After chronicling my thoughts, feelings, ideas, and experiences throughout the thesis process on this blog (formerly entitled Rites of a Thesis), it seemed odd to me to simply let the blog go just because I had turned in my thesis and graduated. I don't want to merely "shelve" my thesis nor do I want all that I got from my time at Naropa to lie dormant. I want my thesis to continue to live and breathe and become, and I would like all the teachings and experiences I had during my time at Naropa to do the same. So I am keeping the blog (changing the title), and am commiting to myself to (w)rite on as I journey forward.

Monday, January 25, 2010

Student Feedback Tells Me There is a Connection

I received an email from one of my students in response to a posting I had written on this blog. This particular student had asked if she could read my blog (she saw it one day at school), and I had given her the URL. I wasn't aware that she was continuing to read it. Here is what she wrote:

Wow Ms.Pitman, I really loved what you put about the universe giving you the message to speak to the highest within people. that was really encouraging for me, It made me think about how i can be really disrespectful to my friends and family, because I'm realizing that they are people too, with feelings and convictions, once I realize that, it is easier to follow the golden rule and do unto others as you would have them do unto you. i dont know if this was really the message you were trying to communicate to your blog readers but i sure got something out of it, Thanks!

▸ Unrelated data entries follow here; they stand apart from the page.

Simulation summary

Compound  Symmetry  Functional  Result
AgAsS2  R-3  DFT-r2SCAN  electron-phonon contribution to the band gap temperature coefficient at 300 K (fixed lattice) -0.75 meV/K; band gap ZPR at fixed lattice parameters -165 meV; phonon-induced band gap shift at 300 K (fixed lattice, including zero-point motion) -323 meV
BeP2  C2/c  DFT-r2SCAN  electron-phonon contribution to the band gap temperature coefficient at 300 K (fixed lattice) -0.25 meV/K; band gap ZPR at fixed lattice parameters -99 meV; phonon-induced band gap shift at 300 K (fixed lattice, including zero-point motion) -137 meV
Li2HfF6  P-31m  DFT-r2SCAN  thermal expansion contribution to the band gap temperature coefficient at 300 K -0.06 meV/K; implicit (lattice dilation) part of the zero-point bandgap correction -9 meV; lattice-expansion term of the band-gap renormalisation at 300 K -20 meV
ordered Ga0.25Al0.75N  Cm  DFT-r2SCAN  electron-phonon contribution to the band gap temperature coefficient at 300 K (fixed lattice) -0.39 meV/K; band gap ZPR at fixed lattice parameters -326 meV; phonon-induced band gap shift at 300 K (fixed lattice, including zero-point motion) -385 meV
Ag2GaBS4  I-4  DFT-r2SCAN  electron-phonon contribution to the band gap temperature coefficient at 300 K (fixed lattice) -0.30 meV/K; band gap ZPR at fixed lattice parameters -94 meV; phonon-induced band gap shift at 300 K (fixed lattice, including zero-point motion) -147 meV
hexagonal delafossite copper scandium oxide  -  DFT-r2SCAN  rate of change of band-gap energy with temperature at 300 K -0.42 meV/K; band gap ZPR -291 meV; band gap renormalization at 300 K -373 meV; band gap shift ΔE_g at 300 K relative to 0 K -82 meV; Tr(ε_∞)/3 5.50
rock salt calcium monosulfide  -  DFT-r2SCAN  rate of change of band-gap energy with temperature at 300 K -0.23 meV/K; band gap ZPR -133 meV; band gap renormalization at 300 K -163 meV; band gap shift ΔE_g at 300 K relative to 0 K -30 meV; Tr(ε_∞)/3 4.60
MgSb2O4  P42/mbc  DFT-r2SCAN  rate of change of band-gap energy with temperature at 300 K -0.45 meV/K; band gap ZPR -306 meV; band gap renormalization at 300 K -381 meV; band gap shift ΔE_g at 300 K relative to 0 K -75 meV; Tr(ε_∞)/3 4.20
YCuOSe  P4/nmm  DFT-r2SCAN  electron-phonon contribution to the band gap temperature coefficient at 300 K (fixed lattice) -0.09 meV/K; band gap ZPR at fixed lattice parameters -111 meV; phonon-induced band gap shift at 300 K (fixed lattice, including zero-point motion) -111 meV
ZnIn2Se3S  P1  DFT-r2SCAN  rate of change of band-gap energy with temperature at 300 K -0.55 meV/K; band gap ZPR -75 meV; band gap renormalization at 300 K -202 meV; band gap shift ΔE_g at 300 K relative to 0 K -127 meV; Tr(ε_∞)/3 6.60
SrCaSb  I4/mmm  DFT-r2SCAN  electron-phonon contribution to the band gap temperature coefficient at 300 K (fixed lattice) -0.23 meV/K; band gap ZPR at fixed lattice parameters -45 meV; phonon-induced band gap shift at 300 K (fixed lattice, including zero-point motion) -95 meV
boron disulfide  P21/c  DFT-r2SCAN  electron-phonon contribution to the band gap temperature coefficient at 300 K (fixed lattice) -0.52 meV/K; band gap ZPR at fixed lattice parameters -143 meV; phonon-induced band gap shift at 300 K (fixed lattice, including zero-point motion) -252 meV
chalcopyrite CuAlS2  I-42d  DFT-r2SCAN  thermal expansion contribution to the band gap temperature coefficient at 300 K -0.15 meV/K; implicit (lattice dilation) part of the zero-point bandgap correction -25 meV; lattice-expansion term of the band-gap renormalisation at 300 K -48 meV
ordered In0.25Ga0.75N  Cm  DFT-r2SCAN  rate of change of band-gap energy with temperature at 300 K -0.34 meV/K; band gap ZPR -193 meV; band gap renormalization at 300 K -250 meV; band gap shift ΔE_g at 300 K relative to 0 K -57 meV; Tr(ε_∞)/3 6.00
calcite-type GaBO3  R-3c  DFT-r2SCAN  rate of change of band-gap energy with temperature at 300 K -1.06 meV/K; band gap ZPR -758 meV; band gap renormalization at 300 K -919 meV; band gap shift ΔE_g at 300 K relative to 0 K -161 meV; Tr(ε_∞)/3 3.50
Hf2ON2  I4/mmm  DFT-r2SCAN  electron-phonon contribution to the band gap temperature coefficient at 300 K (fixed lattice) -0.20 meV/K; band gap ZPR at fixed lattice parameters -229 meV; phonon-induced band gap shift at 300 K (fixed lattice, including zero-point motion) -260 meV
zinc metatitanate  Cmc21  DFT-r2SCAN  electron-phonon contribution to the band gap temperature coefficient at 300 K (fixed lattice) -0.70 meV/K; band gap ZPR at fixed lattice parameters -604 meV; phonon-induced band gap shift at 300 K (fixed lattice, including zero-point motion) -713 meV
high-temperature clinoenstatite (magnesium metasilicate)  -  DFT-r2SCAN  electron-phonon contribution to the band gap temperature coefficient at 300 K (fixed lattice) -0.72 meV/K; band gap ZPR at fixed lattice parameters -694 meV; phonon-induced band gap shift at 300 K (fixed lattice, including zero-point motion) -799 meV
ordered Mg0.25Zn0.75O  Cm  DFT-r2SCAN  thermal expansion contribution to the band gap temperature coefficient at 300 K -0.02 meV/K; implicit (lattice dilation) part of the zero-point bandgap correction -16 meV; lattice-expansion term of the band-gap renormalisation at 300 K -17 meV
Cu2AlBS4  I-4  DFT-r2SCAN  rate of change of band-gap energy with temperature at 300 K -0.11 meV/K; band gap ZPR -74 meV; band gap renormalization at 300 K -89 meV; band gap shift ΔE_g at 300 K relative to 0 K -15 meV; Tr(ε_∞)/3 6.80
Hg3BeTe4  I-42m  DFT-r2SCAN  thermal expansion contribution to the band gap temperature coefficient at 300 K 0.00 meV/K; implicit (lattice dilation) part of the zero-point bandgap correction -12 meV; lattice-expansion term of the band-gap renormalisation at 300 K -5 meV
zinc blende beryllium selenide  F-43m  DFT-r2SCAN  electron-phonon contribution to the band gap temperature coefficient at 300 K (fixed lattice) -0.33 meV/K; band gap ZPR at fixed lattice parameters -155 meV; phonon-induced band gap shift at 300 K (fixed lattice, including zero-point motion) -208 meV
MgO  Fm-3m  DFT-r2SCAN  electron-phonon contribution to the band gap temperature coefficient at 300 K (fixed lattice) -0.47 meV/K; band gap ZPR at fixed lattice parameters -566 meV; phonon-induced band gap shift at 300 K (fixed lattice, including zero-point motion) -623 meV
Ba3SbP  P21/c  DFT-r2SCAN  thermal expansion contribution to the band gap temperature coefficient at 300 K 0.11 meV/K; implicit (lattice dilation) part of the zero-point bandgap correction 6 meV; lattice-expansion term of the band-gap renormalisation at 300 K 35 meV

There's also another thing, Ive been thinking alot lately about my future, what will i be, will I marry?. I also think about humankind's destiny and truth. i ask myself questions like, what is really true? (And a more recent one) is the right choice always the best? So I'm thinking that we should organize a club sorta thing for the sixth grade, which is kind of like humane letters, we discuss issues of past and future, we give our intake, we discuss books, but a very deep level. anyone can join. I would looooove to do this( being the nerd I am). Anyway, maybe you should think about it.

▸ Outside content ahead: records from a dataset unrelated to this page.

DFT results

## Co-doped tetragonal (P42/nmc) ZrO<sub>2</sub> with Co on 9.38% of cation sites and compensating vacancies on 4.69% of O sites, zero external stress, random alloy modelled by one Zr<sub>29</sub>Co<sub>3</sub>O<sub>61</sub> SQS
DFT-HSE06 results
remark: the same calculation in r2SCAN+rVV10 missed its lab check; the tetragonal cell is distorted, and is tetragonal only on average
direction-averaged clamped-strain static permittivity: 33.5
minimum principal static dielectric constant (clamped, constant strain): 21.5
middle principal static relative permittivity at fixed strain: 33.9
largest principal static dielectric constant at fixed strain: 45.2

## diamond(111), with one H on each top C atom, band of the antisymmetric Hf-Cl stretch of Cl bonded to Hf (2 modes per cell) at the reacting site after the step C-H* + HfCl4 → C-HfCl3* + HCl, 0.9 nm² cell
DFT-PBEsol results
remark: the product may have lower forms
intensity-weighted average harmonic wavenumber: 369 cm^-1

## initially clean GaN(10-10) with 6.1 adsorbed HF molecules per nm², removal of one surface atom as GaF3(g), surface area of 0.99 nm² per cell
RPBE//r2SCAN+rVV10 results
remark: not checked against measurements; an upper bound
removal energy at the easiest site found, with any ligands taken from the surface: 5.39 eV

## an interstitial O2 molecule in amorphous In-Ga-Zn oxide (In:Ga:Zn = 2:1:3), at a site beside a void where it rests at charge 0 as a triplet O2 molecule, with O bonded to no metal, and O bonded to no metal
HSE06 (relaxed in HSE06) results
remark: a learned potential made the glass; not checked against measurements, and a related check on crystals missed; one site in one model
correlation energy U including structural relaxation: -0.42 eV

## Ta((CH3)3CNH2)(NH2) adsorbed on N-terminated ε-TaN(10-11)
r2SCAN+rVV10//rev-vdW-DF2 results
remark: the same calculation in rev-vdW-DF2 missed its lab check
formation energy w.r.t. Ta(s) + CH<sub>4</sub>(g) + NH<sub>3</sub>(g) + H<sub>2</sub>(g): 0.46 eV

## 3-atom Cu cluster on hydroxylated monoclinic HfO2(-111), with 2.3 terminal OH and 2.3 bridging OH per nm², adsorbed without reacting with the surface
rev-vdW-DF2 results
remark: the same calculation in r2SCAN+rVV10 missed its lab check
energy of the heaped or upright form less the flat-lying form: 0.24 eV

## gaseous YH(OEt)2, name: diethoxohydridoyttrium
PBE0-D3(BJ)//ωB97X-D3(BJ) results
remark: not checked against measurements
IE_v: 8.48 eV
adiabatic IE: 8.02 eV
VEA: 0.40 eV
adiabatic electron affinity (AEA): 0.63 eV
E(neutral) − E(anion) at the anion's equilibrium geometry: 0.77 eV

## asymmetric 44.4° grain boundary (1 -11 5)/(-1 -1 1) (Σ21) in fcc Rh
DFT-r2SCAN results
remark: not checked against measurements
grain-boundary energy γ<sub>GB</sub>: 1.48 J/m^2

## wurtzite Al<sub>0.67</sub>Sc<sub>0.33</sub>N co-doped with Mg on 4.17% of cation sites and O on 4.17% of anion sites, zero external stress, random alloy modelled by one Al<sub>30</sub>Sc<sub>16</sub>Mg<sub>2</sub>N<sub>46</sub>O<sub>2</sub> SQS
DFT-r2SCAN results
remark: the same calculation in r2SCAN+rVV10 missed its lab check
optical dielectric constant normal to the c-axis: 4.89
high-frequency dielectric constant parallel to the c axis: 5.13

## Br atom transfer from adsorbed SiH<sub>2</sub>Br to the Si-terminated (112) surface of tetragonal MoSi<sub>2</sub>, leaving SiH<sub>2</sub>*
optB88-vdW//rev-vdW-DF2 results
remark: not checked against measurements
ΔE of reaction with adsorbates at infinite separation: -0.41 eV

## HfO2/SiO2 on Si(110), O atom (bonded to 4 Hf at 2.08 to 2.41 Å; 3.5 Å into the amorphous HfO2 from the SiO2/HfO2 interface nearest the channel's lower face) in a stack
r2SCAN ΔSCF on HSE06 geometries results
remark: atoms' shifts narrowly missed their lab check; one small model of the interface; includes this model's interface dipole
O 1s photoelectron peak shift in binding energy, zeroed at the mean line within the amorphous SiO<sub>2</sub> film on the channel's upper side: -1.54 eV

## amorphous In-Zn oxide (In:Zn = 1:1), In atom (bonded to 5 O; 3.92 Å from the defect) at interstitial H (charge -1; as H on metal; nearest metals Zn at 1.6 Å, Zn at 1.8 Å, In at 2.6 Å, In at 2.8 Å and Zn at 3.2 Å)
DFT-r2SCAN results
remark: not checked against measurements; a learned potential made the glass; usually not the lowest form at this charge; includes a lasting rearrangement of the glass; without the cell's charged background, about 0.2 eV higher per unit of positive charge; with the core hole its sign may differ
In 1s BE shift (initial state only) vs. mean In BE of the defect-free film: -0.18 eV
In 1s binding energy shift in the initial-state approximation, relative to the same atom without the defect: 0.06 eV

DFT results

1. K6Yb3P5S20 [C2/c]: r2SCAN+rVV10 lattice constant a 26.977 Å, lattice parameter b 12.537 Å, c lattice constant 25.183 Å, beta 118.15 °
2. PdPb2 [I4/mcm, No. 140]: r2SCAN+D4 lattice constant a 6.902 Å, c lattice constant 5.880 Å; vs experimental value: a = 6.865, c = 5.844 Å (C16)
3. antimony trifluoride (SbF3) [Ama2, No. 40]: BEEF-vdW lattice constant a 7.337 Å, lattice parameter b 7.817 Å, c lattice constant 5.230 Å; vs experimental value: a = 7.26, b = 7.46, c = 4.95 Å (diffraction, on the paper's own axes)
4. rhombohedral antimony [R-3m, No. 166]: PBE+D3 lattice constant a 4.322 Å, c lattice constant 11.030 Å; vs experimental value: a = 4.31, c = 11.279 Å (powder, 298 K)
5. C15 GdPt2: r2SCAN lattice constant a 7.697 Å; vs experimental value: a = 7.637 Å (MgCu2 type)
6. BiCdO2Cl [P21/m, No. 11]: r2SCAN+rVV10 lattice constant a 6.035 Å, lattice parameter b 4.132 Å, c lattice constant 7.586 Å, beta 101.66 °; vs experimental value: a = 7.588, b = 4.14, c = 6.059 Å (293 K, powder X-ray diffraction, on the paper's own axes)
7. half-Heusler MnPtSn [F-43m]: r2SCAN lattice constant a 6.212 Å; vs experimental value: a = 6.263 Å (diffraction)
8. β-thorium disilicide: MS2 lattice constant a 4.063 Å, c lattice constant 4.159 Å; vs experimental value: a = 4.136, c = 4.126 Å (hexagonal)
9. GdPdBi [F-43m, No. 216]: r2SCAN+D4 lattice constant a 6.707 Å; vs experimental value: a = 6.691 Å (300 K, powder X-ray diffraction)
10. beta-beryllium iodide: r2SCAN+D4 lattice constant a 12.379 Å, c lattice constant 21.269 Å; vs experimental value: a = 12.19, c = 21.325 Å (diffraction)
11. Ca3Fe2Si3O12 [Ia-3d, No. 230]: r2SCAN lattice constant a 12.059 Å; vs experimental value: a = 12.048 Å (andradite, synthetic end member)
12. barium chromate (BaCrO4) [Pnma, No. 62]: optB88-vdW lattice constant a 9.098 Å, lattice parameter b 5.545 Å, c lattice constant 7.328 Å; vs experimental value: a = 9.117, b = 5.526, c = 7.335 Å (powder X-ray diffraction at ambient conditions, on the paper's own axes)
13. antifluorite magnesium stannide: HSE06 lattice constant a 6.761 Å; vs experimental value: a = 6.765 Å (antifluorite, 298 K)
14. spinel cadmium indate: PBEsol lattice constant a 9.191 Å; vs experimental value: a = 9.167 Å (spinel)
15. sodium hexatitanate (Na2Ti6O13) [C2/m, No. 12]: PBEsol lattice constant a 15.062 Å, lattice parameter b 3.726 Å, c lattice constant 9.166 Å, beta 98.89 °
16. CoBr2 [P-3m1]: HSE06+D3 (remark: D3 may have made this false) lattice constant a 3.716 Å, c lattice constant 5.997 Å; vs experimental value: a = 3.728 Å (CdI2 type)
17. Bi2Mo2O9 [P21/c]: HSEsol lattice constant a 11.770 Å, lattice parameter b 10.734 Å, c lattice constant 16.680 Å, beta 134.58 °
18. cubic spinel cadmium chromite: revPBE+D3 lattice constant a 8.631 Å; vs experimental value: a = 8.567 Å (spinel)
19. barite-type strontium sulfate: vdW-DF-cx lattice constant a 8.349 Å, lattice parameter b 5.336 Å, c lattice constant 6.874 Å; vs experimental value: a = 8.354, b = 5.346, c = 6.867 Å (single crystal, single-crystal X-ray diffraction, on the paper's own axes)
20. Zr2Co [I4/mcm, No. 140]: vdW-DF2 lattice constant a 6.430 Å, c lattice constant 5.674 Å; vs experimental value: a = 6.367, c = 5.513 Å (CuAl2 type)
21. scheelite-type potassium periodate: LDA lattice constant a 5.601 Å, c lattice constant 11.924 Å; vs experimental value: a = 5.734, c = 12.655 Å (tetragonal)
22. zircon-type yttrium chromate(V): r2SCAN+D4 lattice constant a 7.093 Å, c lattice constant 6.233 Å; vs experimental value: a = 7.089, c = 6.281 Å (zircon, 300 K, powder XRD)
23. dithallium tritelluride (Tl2Te3) [Cc, No. 9]: r2SCAN+D3 (remark: D3 may have made this false) lattice constant a 12.196 Å, lattice parameter b 6.798 Å, c lattice constant 10.387 Å, beta 121.56 °
24. cesium hydroxide (CsOH) [Cmc21, No. 36]: HSE06 lattice constant a 4.398 Å, lattice parameter b 11.678 Å, c lattice constant 4.512 Å
25. rocksalt lanthanum monosulfide [Fm-3m, No. 225]: PBEsol lattice constant a 5.804 Å; vs experimental value: a = 5.854 Å (cubic)
26. NbS2Cl2 [C2/m]: r2SCAN+rVV10 lattice constant a 6.258 Å, lattice parameter b 11.107 Å, c lattice constant 6.666 Å, beta 110.84 °; vs experimental value: a = 6.278, b = 11.091, c = 6.693 Å (crystal structure determination, on the paper's own axes)
27. β-nickel(II) sulfide: PBE0 lattice constant a 9.879 Å, c lattice constant 3.154 Å; vs experimental value: a = 9.616, c = 3.152 Å (millerite)
28. Mo2C [Pbcn]: LDA lattice constant a 4.680 Å, lattice parameter b 5.977 Å, c lattice constant 5.151 Å; vs experimental value: a = 4.733, b = 6.029, c = 5.205 Å (orthorhombic beta phase, 300 K, Pbcn setting, powder XRD, on the paper's own axes)
29. Ba3P3O10Cl [Pca21, No. 29]: revTPSS lattice constant a 14.304 Å, lattice parameter b 5.609 Å, c lattice constant 14.261 Å; vs experimental value: a = 14.277, b = 5.597, c = 14.159 Å (293 K, diffraction, on the paper's own axes)
30. tetragonal neodymium vanadate: SCAN lattice constant a 7.337 Å, c lattice constant 6.424 Å; vs experimental value: a = 7.329, c = 6.436 Å (zircon)
31. witherite (BaCO3) [Pnma]: AM05 lattice constant a 6.476 Å, lattice parameter b 5.305 Å, c lattice constant 8.894 Å; vs experimental value: a = 6.428, b = 5.316, c = 8.892 Å (diffraction, on the paper's own axes)
32. RuGa2 [Fddd, No. 70]: PBE lattice constant a 4.784 Å, lattice parameter b 8.270 Å, c lattice constant 8.758 Å; vs experimental value: a = 8.19, c = 8.712 Å (orthorhombic TiSi2 type, ceramic, powder XRD, on the paper's own axes)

Here's the thing: this student is - quite obviously - a deep thinker. She is insightful, creative, and thinks in ways that are seemingly beyond her sixth grade years (by the way - she did, indeed, give me her permission to post her email here, sans her name). But for a student to be able to express herself to me in the way she does (and there have been other incidences where we have had conversations ranging from religion to personal family matters) - that tells me that she and I, as teacher and student and as person to person, have established a connection.

My sense is that this student feels safe enough to trust me with her very personal thoughts and feelings, and that tells me that our classroom atmosphere, created by the students and myself, is providing a forum for those connections to happen.

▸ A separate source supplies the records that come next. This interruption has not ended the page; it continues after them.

Simulation summary

Formula	Symmetry	Case	Method	Result
Nb3VSi2C2	P3m1	on the lattice of Nb3VGa2C2	WC	density of states N(E) averaged over approximately EF ± 0.2 eV 0.584 states/eV per atom
PtB	Pnma	-	TM	density of states N(E) averaged over approximately EF ± 0.2 eV 0.189 states/eV per atom
intermetallic TaAl	Immm	-	DFT-PBEsol	density of states N(E) averaged over approximately EF ± 0.2 eV 0.684 states/eV per atom; ⟨vF⟩ 4.697 10⁵ m/s; direction-averaged Drude plasma frequency 5.131 eV; product of resistivity and electron mean free path, averaged over directions 10.35 10⁻¹⁶ Ω m²
InB3P2Sb2	P3m1	-	rMGGAC	density of states N(E) averaged over approximately EF ± 0.2 eV 0.101 states/eV per atom
silver platinum gallium germanide Ag4Pt2GaGe	P-6m2	-	r2SCAN+SOC	density of states N(E) averaged over approximately EF ± 0.2 eV 0.419 states/eV per atom
titanium silicide Ti3Si5	P-62m	on the lattice of Sc3Si5	vdW-DF-C09	density of states N(E) averaged over approximately EF ± 0.2 eV 0.772 states/eV per atom
V4Cr	R-3m	+2.25% shear strain between [11-20] and [0001]	DFT (r2SCAN)	density of states N(E) averaged over approximately EF ± 0.2 eV 1.315 states/eV per atom; energy relative to the unstrained structure 1.341 meV atom⁻¹; shear stress 1.541 GPa
MnP-type NiSi	Pnma	-	DFT (r2SCAN)	density of states N(E) averaged over approximately EF ± 0.2 eV 0.259 states/eV per atom
Au2PdSn	R3m	on the lattice of Au2CuSn	DFT (LDA)	density of states N(E) averaged over approximately EF ± 0.2 eV 0.401 states/eV per atom; ⟨vF⟩ 8.181 10⁵ m/s
intermetallic MnFe2Al3	P4/mmm	-	PBEsol+SOC	density of states N(E) averaged over approximately EF ± 0.2 eV 0.960 states/eV per atom; highest spin magnetic moment among all atomic sites 2.131 μB; magnitude of the largest atomic orbital magnetic moment 0.042 μB
VPtS3Te	P3m1	on the lattice of SnPtS3Te	DFT (LDA)	density of states N(E) averaged over approximately EF ± 0.2 eV 0.469 states/eV per atom; spin polarisation in the vicinity of the Fermi level 83.21 %; highest spin magnetic moment among all atomic sites 1.206 μB
Co2Fe7	P-31m	-	HSEsol	density of states N(E) averaged over approximately EF ± 0.2 eV 0.888 states/eV per atom
InAl3P3Bi	P3m1	at 1.5 GPa	DFT (LDA)	density of states N(E) averaged over approximately EF ± 0.2 eV 0.112 states/eV per atom
lanthanum silver silicide LaAgSi	I4_1md	-	mBEEF	density of states N(E) averaged over approximately EF ± 0.2 eV 0.590 states/eV per atom
copper oxide CuO	P4_2/mmc	-2.4% uniaxial strain along [100]	DFT (r2SCAN)	density of states N(E) averaged over approximately EF ± 0.2 eV 0.560 states/eV per atom; ⟨vF⟩ 2.920 10⁵ m/s; energy relative to the unstrained structure 3.425 meV atom⁻¹; applied uniaxial stress (σ > 0 for tension) -4.237 GPa
intermetallic Mo5RuPtAl	Pmm2	-	HISS	density of states N(E) averaged over approximately EF ± 0.2 eV 0.437 states/eV per atom
CaPtSi2	P63/mmc	on the lattice of CaNiSi2	SOGGA	density of states N(E) averaged over approximately EF ± 0.2 eV 0.402 states/eV per atom
intermetallic VWIrAu	Pmmm	-	r2SCAN+rVV10	density of states N(E) averaged over approximately EF ± 0.2 eV 0.613 states/eV per atom; ⟨vF⟩ 4.173 10⁵ m/s; direction-averaged Drude plasma frequency 5.241 eV; product of resistivity and electron mean free path, averaged over directions 10.32 10⁻¹⁶ Ω m²
Ru2CoAl4	R-3m	+1% uniaxial strain along [11-20]	hybrid DFT (HSE06)	density of states N(E) averaged over approximately EF ± 0.2 eV 0.283 states/eV per atom; energy relative to the unstrained structure 1.002 meV atom⁻¹; applied uniaxial stress (σ > 0 for tension) 2.227 GPa
intermetallic TiCoCuIn	F-43m	-	DFT (LDA)	density of states N(E) averaged over approximately EF ± 0.2 eV 0.942 states/eV per atom; ⟨vF⟩ 2.383 10⁵ m/s
ZrHfS3Te	P3m1	-1% biaxial strain in the (0001) plane	r2SCAN+rVV10	density of states N(E) averaged over approximately EF ± 0.2 eV 0.235 states/eV per atom; energy relative to the unstrained structure 2.325 meV atom⁻¹; half-trace of the in-plane stress tensor (compression negative) -1.292 GPa
intermetallic NiPt2Pd	P4/mmm	-	DFT-PBEsol	density of states N(E) averaged over approximately EF ± 0.2 eV 1.397 states/eV per atom; ⟨vF⟩ 3.195 10⁵ m/s; spin polarisation in the vicinity of the Fermi level -23.72 %; Hill-averaged shear modulus GH 89.34 GPa; Hill Young's modulus EH 239.0 GPa; elastic modulus C11 404.4 GPa
Y2CoPtB	P4/mmm	+1.5% biaxial strain in the (110) plane	DFT-PBEsol	density of states N(E) averaged over approximately EF ± 0.2 eV 0.655 states/eV per atom; energy relative to the unstrained structure 5.226 meV atom⁻¹; half-trace of the in-plane stress tensor (compression negative) 3.057 GPa
CuSi	Immm	at 10 GPa	DFT-PBEsol	density of states N(E) averaged over approximately EF ± 0.2 eV 0.246 states/eV per atom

To follow up, I talked with the above student today, and we are going to see what we can do to put together a discussion group that meets, perhaps, just one time per month. But I love the idea that she is enthused about starting something like this. Some of the dicsussions we have in Language Arts [my homeroom class] would go well past the hour allotted if they could. I have no doubt that some of my other students would be interested in a group where they could exchange ideas on a myriad of subjects.

With this connection, my sense is that deeper learning is indeed happening. A sense of wonder is being nurtured and depth of inquiry is being explored.

On Friday, after school, I was talking to a Parent/Board member out in the courtyard. I saw a male student from the other sixth grade class waiting to talk to me. When I was done with the parent, I turned and asked the student what I could do for him.

This particular student is taller than me (I'm 5'5") and is a bit gangly. As I stood with him in the courtyard last Friday afternoon, he stood with his hands in his pockets, shifting from one foot to the other, unable to look me in the eye. He said, "Well, I just wanted to say that I really like your methods." (I had no idea what he was referring to exactly - what I teach? How I teach? - but I didn't want to ask him because he seemed pretty uncomfortable as it was).

He went on: "And my family likes your methods. There's five of us in our house and we all agree: we like your methods." (Methods? I thought. What does he really mean by that? And he keeps using that word!) "Even my brother likes your methods," he continued. "We were talking about them last night, and...we were wondering if...maybe...maybe you would be willing to have a conversation with us about your...your methods."

I said, " ______, thank you so much for letting me know that. I would be happy to have a conversation sometime with you and your family." I squeezed his shoulder. He then patted mine, and said, "Well, good. Good. And have a good weekend."

I am still not sure what this student meant by "methods," but I was tickled that he would tell me, and I believe he was quite brave to let me know. I also figured, something is happening here: some kind of connection.

Both of the above interactions are - to me - worth noting because this means that some kind of emotional, as well as intellectual, connection is being made between (at least a few of) the students and myself. And, I would like to think it has a great deal to do with the rituals we practice in the classroom.